One of the key beliefs held by many Wall Street investment banks and broker / dealers over the past 30 years is that the equity research business is critically important to attracting and keeping clients — whether it was institutional investors in the late 70’s and 80’s, or investment banking customers in the 90’s.
Unfortunately, now in the post-Settlement era, the real question isn’t whether equity research is important, but rather can Wall Street afford to fund equity research based on today’s economics and the lack of a viable business model.
According to data collected by Sanford Bernstein, the average equity research budget of the top eight investment banks was over $210 million per firm per year in 2003 — excluding legal, compliance, and corporate overhead. Based on our own estimates, this would put Wall Street equity research budgets at over $390 million per firm, or in excess of $190,000 PER YEAR PER COMPANY UNDER COVERAGE.
With equity commissions on the wane, ECN use on the rise, and the inability to support equity research with investment banking, some might ask if it makes financial sense to continue producing Wall Street equity research.
Perhaps this is one reason that rumors continue to persist that a few venerable Wall Street firms question whether they should continue funding their equity research departments.
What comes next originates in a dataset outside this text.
Relaxed structures: RuNiGeSi

Superlattices of RuNiGeSi and PdNiGeSi were built with (100) interfaces. Each has n planes of Ru and then n of Pd, and n was varied. Indices refer to the conventional cell of the ordered crystal (Pm). Each stands free: its atoms and lattice relaxed, so the two kinds of layer share one in-plane lattice. The two pure crystals are given unstrained, in the same structure.

PdRuNi2Ge2Si2 (Pm), 1 + 1 superlattice, relaxed in PBE:
{"group": "Pm", "cell": {"a": 5.65, "b": 3.172, "c": 6.244, "beta": 90.3}, "sites": [["Ge", "1a", 0.8103, 0, 0.5825], ["Ge", "1b", 0.1787, 0.5, 0.4475], ["Ni", "1b", 0.0124, 0.5, 0.8084], ["Ni", "1b", 0.4946, 0.5, 0.7132], ["Pd", "1a", 0.5002, 0, 0.2988], ["Ru", "1a", 0.9969, 0, 0.1771], ["Si", "1a", 0.3096, 0, 0.9253], ["Si", "1b", 0.6972, 0.5, 0.0473]]}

A number of market participants whisper that Goldman might be considering getting out of the busines altogether and focusing on their profitable proprietary trading busines instead.
While we are not sure that such a dramatic rumor is true, we do know that the financial pressures faced by Wall Street research departments are very real and that it would not be surprising if some sell-side firms were undergoing this kind of soul searching.